1. ## Probability

Hi

The question is:

On a six question multiple choice test there are five possible answers for each question. Only one of these answers is correct. If a student guesses randomly and independently, find the probability:

a) being correct only on questions 1 and 4
b) being correct on two questions only

2. Hello,shogunhd!

On a six-question multiple-choice test, there are five possible answers
for each question.

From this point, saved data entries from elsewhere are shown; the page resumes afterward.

Within ωB97M-V/SMD//B3LYP-D4, the second intermediate in the aqueous cleavage of the Si-N bond of Si(NH2)2(OH)-N(SiH3)2 (a cluster model of silicon nitride) by HF2⁻ (3 further explicit waters, etchant at 1 mol/L, associative path; at this point: adduct) is found to have a WBI of the Si–N bond to the leaving group of 0.63, an IAO net charge q(Si) of the central atom of 1.78 e, a leaving N atom charge (IAO) of -1.34 e and a Wiberg index of the Si–F bond just formed of 0.48.
pseudomorphic Ti on monolayer MoS2 (1 monolayer) was studied in r2SCAN+rVV10, where its vacuum level relative to the Fermi level equals 3.97 eV, its min. distance, first deposited layer to substrate sulfur atoms equals 2.34 Å, its Bader charge per atom in the first layer equals 0.87 e, its absolute Hirshfeld spin moment per atom of the top layer equals 1.03 Bohr magnetons and its d-band center of the topmost atomic layer (E$_F$ = 0) equals 0.73 eV.
CoCp2 adsorbed on hydroxylated α-Al2O3(0001), with 15.3 bridging OH per nm² (intact molecule, surface coverage 0.73 nm^-2) was studied in r2SCAN+rVV10, where its shortest nonbonded distance from H of the adsorbed species to O of the substrate surface equals 2.22 Å, its maximum change in Co–C bond length upon adsorption equals 0.071 Å and its largest change in C-C bond length on adsorption equals 0.036 Å.
The H$_\text{i}$ defect in rhombohedral ordered PbZr$_{0.5}$Ti$_{0.5}$O$_3$ (space group R3m, No. 160) (each chemical potential set to the energy per atom of the pure element) was studied in rev-vdW-DF2 with HSE06 band edges (remark: a lower state may be missing; not checked against measurements), where its E$_{form}$ (E$_F$ at midgap) equals 0.09 eV and its preferred defect charge q with the electron chemical potential at mid-gap equals 1 e.
Within ωB97X-D3(BJ), gaseous CH2FCH=CH2 (name: 3-fluoropropene) is found to have a zero-point energy of 2.002 eV.
Within r²SCAN, an O vacancy (charge +1; the missing O was bonded to 4 In; nearest metals In at 1.9 Å, In at 2.1 Å, In at 2.3 Å, In at 2.5 Å and Ga at 3.4 Å) in In-Ga-O in the amorphous phase (In:Ga at. ratio 2:1) (remark: not checked against measurements; a learned potential made the glass; it may ionize in a larger cell; this form is never the stable one in HSE06) is found to have an rms EPR linewidth ΔB$_{rms}$ (whole pattern, In, Ga and H hyperfine structure) of 186.8 mT, a standard deviation of the full EPR spectrum due to In, Ga and H hyperfine splittings excluding the largest-contributing nucleus of 108.6 mT and an effective fraction of the ~180-atom cell over which the spin is delocalised (participation ratio) of 0.102.
the gas-phase ion-pair dissociation e⁻ + AlH$_2$F → AlHF⁺ + H⁻ + e⁻ was studied in B2GP-PLYP-D3(BJ)//ωB97X-D3(BJ) (remark: not checked against measurements), where its reaction threshold energy from thermochemistry at 0 K equals 10.72 eV.
Within ωB97M-V//ωB97X-D3(BJ), gaseous SH(NEt2) (name: (diethylamido)hydridosulfur) (remark: not checked against measurements) is found to have a first vertical ionization energy of 8.89 eV, an IE_ad of 7.55 eV and an AEA (anion consists of loosely bound fragments) of 0.19 eV.
a free-standing (011) film of 6 cation layers cut from monoclinic (P21/c) HfO2 (bare) was studied in HSE06 on r2SCAN+rVV10 geometries (remark: not checked against measurements; the k-mesh can miss a band edge), where its average ionization potential of the two surfaces equals 7.01 eV, its average electron affinity (EA) of the top and bottom surfaces equals 1.69 eV and its theoretical bandgap (counting any surface states) equals 5.3 eV.
Within r2SCAN ΔSCF, the Na$_\text{Ga}$ defect in wurtzite GaN (charge -2, atom: Ga with 4 N at 1.87 to 1.97 Å, 3.2 Å from the defect) (remark: such values missed their lab check, which had only other elements) is found to have a Ga 2p binding energy shift with respect to the pristine bulk of -0.97 eV, an initial-state term of ΔE$_B$(Ga 2p) (defective minus perfect crystal) of -0.96 eV and a final-state term of the Ga 2p CLS (referenced to the defect-free bulk) of -0.01 eV.
[WO$_2$Cl(OH)$_2$(H$_2$O)]- (solvent: water) (octahedral structure, 2S + 1 = 1) was studied in ωB97M-V/SMD//B3LYP-D4 with 12 explicit outer waters, where its intrinsic atomic orbital charge summed over the explicit outer waters equals -0.09 e.
the osmium adatom on the Al termination of CsCl-type OsAl(100) (bulk-terminated, minimum-surface-energy termination) was studied in r²SCAN (remark: not checked against measurements; uses lower magnetic states in which it wasn't relaxed), where its effective energy of formation at 300 °C with respect to the bulk stoichiometric crystal equals 2.20 eV.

Only one of these answers is correct.
If a student guesses randomly and independently, find the probability:

a) being correct only on questions 1 and 4
On any question: .$\displaystyle \begin{array}{ccc} P(\text{right}) &=& \frac{1}{5} \\ P(\text{wrong}) &=&\frac{4}{5}\end{array}$

We want: .right-wrong-wrong-right-wrong-wrong

The probability is: .$\displaystyle \frac{1}{5}\cdot\frac{4}{5}\cdot\frac{4}{5}\cdot\f rac{1}{5}\cdot\frac{4}{5}\cdot\frac{4}{5} \;=\;\frac{256}{15.625}$

b) being correct on two questions only
There are: .$\displaystyle {6\choose 2} \:=\:15$ ways to choose two questions.

$\displaystyle P(\text{2 right}) \;=\;15\cdot\left(\frac{1}{5}\right)^2\left(\frac{ 4}{5}\right)^4 \;=\;\frac{768}{3125}$